_What to do_.
Using the text on the class action against Behringer Harvard REIT, answer the following:
1. In which federal court was the lawsuit filed?
2. On which two dates did CMG file the Tender Offer Statements with the SEC?
3. As of what date must persons have been BH REIT shareholders of record to fall within the "Proxy Class"?

_Supplied text_.
--------------------------------------------------
Class Action Lawsuit on Behalf of Investors in Behringer Harvard REIT Filed By Securities Lawyers

Securities lawyers have filed a class action lawsuit against Behringer Harvard REIT (“BH REIT”) and other parties alleging among other things, violations of federal securities laws, breach of fiduciary duty, unjust enrichment and negligence in federal court in the Northern District of Texas.  The alleges , multiple classes including:

  • “all persons who purchased or otherwise acquired shares in BH REIT from February 19, 2003 to the present (the “Class”). Excluded from the Class are Defendants and any person, firm, trust, corporation, or other entity related to or affiliated with any Defendant;”
  • “all persons who were entitled to tender their shares pursuant to the Tender Offer Statement on Schedule TO under Section 14(d)(1) or 13(e)(1) of the Exchange Act, filed with the SEC by CMG on August 23, 2011 and February 23, 2012 (the ‘CMG Tender Offers’), and who suffered harm as a result of the Director Defendants’ action and violations of Section 14(e) of the Exchange Act for issuing materially false and misleading Schedule 14D-9 Solicitation/Recommendation Statements on September 7, 2011 and February 24, 2012 (the ‘Tender Class’);” and
  • “And all persons who were BH REIT shareholders of record as of April 1, 2011 and were entitled to vote on the Schedule 14A filed with the SEC on April 1, 2011, and their heirs, successors, and assigns who suffered harm as a result of the Director Defendants actions and violations of Section 14(a) of the Exchange Act for materially false and misleading Proxy (‘Proxy Class’).”
--------------------------------------------------
_Dataset excerpts_.
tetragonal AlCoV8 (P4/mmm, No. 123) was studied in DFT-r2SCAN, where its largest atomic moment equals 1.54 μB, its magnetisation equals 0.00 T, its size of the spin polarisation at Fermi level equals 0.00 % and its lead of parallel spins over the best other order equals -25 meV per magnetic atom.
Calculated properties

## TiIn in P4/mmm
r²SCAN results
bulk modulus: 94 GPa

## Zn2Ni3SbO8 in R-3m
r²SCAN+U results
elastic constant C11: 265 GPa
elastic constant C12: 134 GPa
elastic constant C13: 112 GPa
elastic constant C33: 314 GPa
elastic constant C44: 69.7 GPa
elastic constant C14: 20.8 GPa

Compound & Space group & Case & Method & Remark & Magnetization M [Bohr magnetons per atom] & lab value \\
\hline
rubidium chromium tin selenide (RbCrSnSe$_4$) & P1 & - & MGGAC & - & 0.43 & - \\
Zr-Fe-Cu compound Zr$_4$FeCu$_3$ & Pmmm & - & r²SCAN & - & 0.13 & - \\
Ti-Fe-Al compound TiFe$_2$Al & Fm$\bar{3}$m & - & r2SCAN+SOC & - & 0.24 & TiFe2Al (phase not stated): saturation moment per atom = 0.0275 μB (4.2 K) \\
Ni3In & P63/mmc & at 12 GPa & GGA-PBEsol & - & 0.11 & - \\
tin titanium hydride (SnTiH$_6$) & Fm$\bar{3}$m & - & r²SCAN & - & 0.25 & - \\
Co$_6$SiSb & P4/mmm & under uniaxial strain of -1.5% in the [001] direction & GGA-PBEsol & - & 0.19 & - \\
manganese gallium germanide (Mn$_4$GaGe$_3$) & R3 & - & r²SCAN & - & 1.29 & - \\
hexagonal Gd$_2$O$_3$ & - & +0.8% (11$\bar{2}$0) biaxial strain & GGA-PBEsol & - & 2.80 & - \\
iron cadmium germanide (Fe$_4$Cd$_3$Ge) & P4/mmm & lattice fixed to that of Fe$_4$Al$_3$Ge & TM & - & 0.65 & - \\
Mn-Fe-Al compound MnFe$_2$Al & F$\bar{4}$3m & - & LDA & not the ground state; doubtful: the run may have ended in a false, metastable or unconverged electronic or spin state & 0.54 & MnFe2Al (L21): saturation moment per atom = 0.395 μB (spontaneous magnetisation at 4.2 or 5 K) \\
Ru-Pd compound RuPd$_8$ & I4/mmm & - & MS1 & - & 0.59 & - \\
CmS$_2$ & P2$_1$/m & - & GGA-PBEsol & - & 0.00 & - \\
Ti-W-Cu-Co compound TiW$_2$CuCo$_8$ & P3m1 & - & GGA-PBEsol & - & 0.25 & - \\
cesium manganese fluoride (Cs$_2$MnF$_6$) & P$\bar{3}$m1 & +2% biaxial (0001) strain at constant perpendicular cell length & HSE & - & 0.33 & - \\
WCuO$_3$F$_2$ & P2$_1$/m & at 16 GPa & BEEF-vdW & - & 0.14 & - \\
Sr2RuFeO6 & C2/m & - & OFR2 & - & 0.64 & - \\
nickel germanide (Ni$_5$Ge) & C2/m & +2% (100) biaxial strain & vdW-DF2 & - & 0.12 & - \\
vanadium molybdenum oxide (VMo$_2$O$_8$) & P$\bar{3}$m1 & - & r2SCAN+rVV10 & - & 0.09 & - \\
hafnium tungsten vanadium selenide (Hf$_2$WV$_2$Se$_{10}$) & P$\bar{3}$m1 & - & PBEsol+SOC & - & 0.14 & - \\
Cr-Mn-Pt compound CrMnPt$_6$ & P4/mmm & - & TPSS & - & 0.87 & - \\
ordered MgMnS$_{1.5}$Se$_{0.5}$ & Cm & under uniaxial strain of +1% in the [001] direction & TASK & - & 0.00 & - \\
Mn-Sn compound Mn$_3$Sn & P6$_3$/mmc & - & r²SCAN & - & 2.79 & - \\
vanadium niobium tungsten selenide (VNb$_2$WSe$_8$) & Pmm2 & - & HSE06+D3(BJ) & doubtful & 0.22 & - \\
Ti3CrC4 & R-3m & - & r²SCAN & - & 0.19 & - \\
--------------------------------------------------
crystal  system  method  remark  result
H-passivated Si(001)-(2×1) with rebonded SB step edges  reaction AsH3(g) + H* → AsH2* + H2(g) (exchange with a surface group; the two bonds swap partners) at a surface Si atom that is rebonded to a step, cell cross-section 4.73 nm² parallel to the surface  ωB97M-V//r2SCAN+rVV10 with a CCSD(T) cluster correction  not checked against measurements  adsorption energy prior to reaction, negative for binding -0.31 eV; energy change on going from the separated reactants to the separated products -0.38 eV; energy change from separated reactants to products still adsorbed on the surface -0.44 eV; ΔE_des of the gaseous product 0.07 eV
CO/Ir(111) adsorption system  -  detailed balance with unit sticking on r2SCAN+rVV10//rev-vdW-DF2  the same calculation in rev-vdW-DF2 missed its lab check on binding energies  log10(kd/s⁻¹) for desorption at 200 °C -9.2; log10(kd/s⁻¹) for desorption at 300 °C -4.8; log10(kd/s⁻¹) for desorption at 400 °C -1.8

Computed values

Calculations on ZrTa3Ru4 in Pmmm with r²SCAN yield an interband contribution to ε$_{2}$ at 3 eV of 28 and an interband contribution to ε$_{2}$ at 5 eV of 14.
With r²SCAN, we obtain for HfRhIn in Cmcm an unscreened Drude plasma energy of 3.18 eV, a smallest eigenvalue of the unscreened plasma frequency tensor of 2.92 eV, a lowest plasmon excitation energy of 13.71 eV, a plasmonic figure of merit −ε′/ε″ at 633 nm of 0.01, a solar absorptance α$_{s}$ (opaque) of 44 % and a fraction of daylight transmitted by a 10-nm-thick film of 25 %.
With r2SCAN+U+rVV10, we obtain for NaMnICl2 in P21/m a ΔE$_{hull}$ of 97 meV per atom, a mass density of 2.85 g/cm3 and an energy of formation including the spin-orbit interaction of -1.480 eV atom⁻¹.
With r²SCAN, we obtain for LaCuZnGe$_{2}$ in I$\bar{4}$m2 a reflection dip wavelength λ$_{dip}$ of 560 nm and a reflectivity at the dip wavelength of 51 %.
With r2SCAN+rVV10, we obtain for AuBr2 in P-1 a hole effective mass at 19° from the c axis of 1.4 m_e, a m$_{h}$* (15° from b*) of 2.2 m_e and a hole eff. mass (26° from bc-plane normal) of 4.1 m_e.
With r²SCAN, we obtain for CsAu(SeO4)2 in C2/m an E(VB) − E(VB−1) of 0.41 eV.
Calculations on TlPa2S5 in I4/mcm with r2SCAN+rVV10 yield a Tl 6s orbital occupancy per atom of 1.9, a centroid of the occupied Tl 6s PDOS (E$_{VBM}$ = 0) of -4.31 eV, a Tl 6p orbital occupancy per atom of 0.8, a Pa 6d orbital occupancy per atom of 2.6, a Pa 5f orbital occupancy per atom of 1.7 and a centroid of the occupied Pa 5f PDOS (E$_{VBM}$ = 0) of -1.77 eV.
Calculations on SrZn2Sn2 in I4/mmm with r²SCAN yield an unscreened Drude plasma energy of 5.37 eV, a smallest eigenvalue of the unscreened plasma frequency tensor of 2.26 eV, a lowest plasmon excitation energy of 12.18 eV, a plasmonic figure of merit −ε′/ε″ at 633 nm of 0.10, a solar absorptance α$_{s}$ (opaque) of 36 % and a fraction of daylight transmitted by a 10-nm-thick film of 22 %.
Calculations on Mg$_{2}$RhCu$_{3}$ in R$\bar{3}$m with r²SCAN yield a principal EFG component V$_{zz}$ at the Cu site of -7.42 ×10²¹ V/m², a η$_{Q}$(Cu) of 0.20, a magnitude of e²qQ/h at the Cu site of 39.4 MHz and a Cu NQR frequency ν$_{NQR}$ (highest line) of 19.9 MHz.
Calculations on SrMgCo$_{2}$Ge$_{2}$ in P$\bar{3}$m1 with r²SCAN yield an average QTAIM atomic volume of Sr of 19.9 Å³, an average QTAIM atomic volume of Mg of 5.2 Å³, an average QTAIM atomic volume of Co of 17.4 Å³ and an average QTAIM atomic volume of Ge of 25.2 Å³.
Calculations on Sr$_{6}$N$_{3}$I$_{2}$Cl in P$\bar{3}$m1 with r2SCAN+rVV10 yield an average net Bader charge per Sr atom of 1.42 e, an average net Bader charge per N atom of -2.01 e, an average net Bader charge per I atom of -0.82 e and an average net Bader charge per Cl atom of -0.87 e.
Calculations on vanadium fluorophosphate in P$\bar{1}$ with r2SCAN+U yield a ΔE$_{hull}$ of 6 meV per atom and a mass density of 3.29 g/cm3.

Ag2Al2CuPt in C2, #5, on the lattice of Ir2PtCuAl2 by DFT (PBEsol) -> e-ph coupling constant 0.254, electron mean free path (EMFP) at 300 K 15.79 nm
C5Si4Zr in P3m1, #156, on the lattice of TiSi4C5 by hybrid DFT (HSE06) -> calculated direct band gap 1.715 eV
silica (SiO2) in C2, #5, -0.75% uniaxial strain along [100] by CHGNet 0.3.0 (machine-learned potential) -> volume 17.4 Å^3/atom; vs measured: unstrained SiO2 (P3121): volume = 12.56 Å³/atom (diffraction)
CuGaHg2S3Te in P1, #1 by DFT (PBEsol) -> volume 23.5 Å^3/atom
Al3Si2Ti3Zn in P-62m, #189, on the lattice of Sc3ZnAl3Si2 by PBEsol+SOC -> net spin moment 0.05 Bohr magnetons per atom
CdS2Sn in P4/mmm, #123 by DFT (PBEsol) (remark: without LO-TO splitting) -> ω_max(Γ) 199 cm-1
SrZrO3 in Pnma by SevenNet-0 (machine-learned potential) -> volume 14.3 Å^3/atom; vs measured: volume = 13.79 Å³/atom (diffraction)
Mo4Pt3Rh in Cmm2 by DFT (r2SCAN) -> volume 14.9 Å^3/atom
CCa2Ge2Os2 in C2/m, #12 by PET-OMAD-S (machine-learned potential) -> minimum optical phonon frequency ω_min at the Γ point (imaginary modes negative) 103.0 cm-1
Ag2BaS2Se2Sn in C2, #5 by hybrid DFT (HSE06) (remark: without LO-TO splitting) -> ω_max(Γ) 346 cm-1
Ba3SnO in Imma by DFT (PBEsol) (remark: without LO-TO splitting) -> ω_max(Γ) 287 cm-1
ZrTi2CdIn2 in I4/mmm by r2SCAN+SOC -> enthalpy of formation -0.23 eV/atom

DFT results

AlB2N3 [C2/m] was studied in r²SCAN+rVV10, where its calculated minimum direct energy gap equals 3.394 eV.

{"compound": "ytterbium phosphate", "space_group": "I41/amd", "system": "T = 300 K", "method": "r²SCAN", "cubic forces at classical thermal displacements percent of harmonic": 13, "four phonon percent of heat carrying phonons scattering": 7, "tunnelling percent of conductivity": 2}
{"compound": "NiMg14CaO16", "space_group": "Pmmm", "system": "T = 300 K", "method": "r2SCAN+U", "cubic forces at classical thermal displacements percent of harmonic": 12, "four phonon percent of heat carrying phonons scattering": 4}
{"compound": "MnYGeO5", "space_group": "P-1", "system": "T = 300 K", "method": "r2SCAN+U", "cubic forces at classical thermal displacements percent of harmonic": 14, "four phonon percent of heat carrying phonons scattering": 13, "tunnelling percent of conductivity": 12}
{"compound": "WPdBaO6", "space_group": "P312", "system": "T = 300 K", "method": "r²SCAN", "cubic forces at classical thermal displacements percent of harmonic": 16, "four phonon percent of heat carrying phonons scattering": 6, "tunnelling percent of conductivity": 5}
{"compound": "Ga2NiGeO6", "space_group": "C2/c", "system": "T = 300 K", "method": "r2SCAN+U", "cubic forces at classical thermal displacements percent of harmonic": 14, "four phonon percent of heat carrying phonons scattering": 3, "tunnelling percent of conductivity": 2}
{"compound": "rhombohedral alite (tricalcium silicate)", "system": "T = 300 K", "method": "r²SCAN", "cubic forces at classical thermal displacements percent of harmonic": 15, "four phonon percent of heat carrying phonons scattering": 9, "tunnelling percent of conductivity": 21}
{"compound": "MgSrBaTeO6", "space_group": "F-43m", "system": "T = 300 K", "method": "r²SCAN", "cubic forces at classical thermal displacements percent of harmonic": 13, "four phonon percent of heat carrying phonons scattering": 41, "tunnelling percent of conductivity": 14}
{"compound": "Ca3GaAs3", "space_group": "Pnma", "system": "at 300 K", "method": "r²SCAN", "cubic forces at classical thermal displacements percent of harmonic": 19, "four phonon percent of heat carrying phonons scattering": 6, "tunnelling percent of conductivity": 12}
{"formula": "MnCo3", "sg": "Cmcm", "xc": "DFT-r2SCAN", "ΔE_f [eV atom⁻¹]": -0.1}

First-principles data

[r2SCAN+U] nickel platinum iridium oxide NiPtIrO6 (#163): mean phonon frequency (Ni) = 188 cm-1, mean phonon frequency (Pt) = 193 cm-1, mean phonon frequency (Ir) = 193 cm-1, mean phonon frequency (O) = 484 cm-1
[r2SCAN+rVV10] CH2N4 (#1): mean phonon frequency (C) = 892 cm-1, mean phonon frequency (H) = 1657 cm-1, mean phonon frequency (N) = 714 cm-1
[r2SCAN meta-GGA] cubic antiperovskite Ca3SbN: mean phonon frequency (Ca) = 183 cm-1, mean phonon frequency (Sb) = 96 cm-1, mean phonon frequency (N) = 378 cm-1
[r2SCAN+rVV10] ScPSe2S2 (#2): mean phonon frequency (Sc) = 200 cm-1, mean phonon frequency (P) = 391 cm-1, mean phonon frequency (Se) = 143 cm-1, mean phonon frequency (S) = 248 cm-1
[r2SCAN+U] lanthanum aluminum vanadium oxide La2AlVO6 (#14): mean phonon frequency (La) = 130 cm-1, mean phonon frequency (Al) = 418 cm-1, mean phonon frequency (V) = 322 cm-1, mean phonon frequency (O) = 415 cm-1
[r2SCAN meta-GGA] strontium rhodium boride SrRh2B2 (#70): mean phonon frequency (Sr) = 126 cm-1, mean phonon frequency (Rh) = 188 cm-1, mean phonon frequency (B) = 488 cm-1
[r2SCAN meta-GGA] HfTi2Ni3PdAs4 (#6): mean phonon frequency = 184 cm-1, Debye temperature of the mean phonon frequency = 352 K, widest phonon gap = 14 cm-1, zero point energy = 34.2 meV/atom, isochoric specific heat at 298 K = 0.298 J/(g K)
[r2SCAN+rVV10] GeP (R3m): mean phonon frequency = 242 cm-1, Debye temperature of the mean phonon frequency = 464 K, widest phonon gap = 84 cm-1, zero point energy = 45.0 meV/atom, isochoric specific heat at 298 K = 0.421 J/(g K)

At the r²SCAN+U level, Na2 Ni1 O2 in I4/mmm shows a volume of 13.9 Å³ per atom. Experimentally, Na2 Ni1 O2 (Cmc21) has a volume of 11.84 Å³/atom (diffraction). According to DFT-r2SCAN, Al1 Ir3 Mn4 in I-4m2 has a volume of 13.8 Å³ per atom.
--------------------------------------------------
_Exercise solution_.
1. The federal court in the Northern District of Texas.
2. August 23, 2011 and February 23, 2012.
3. April 1, 2011.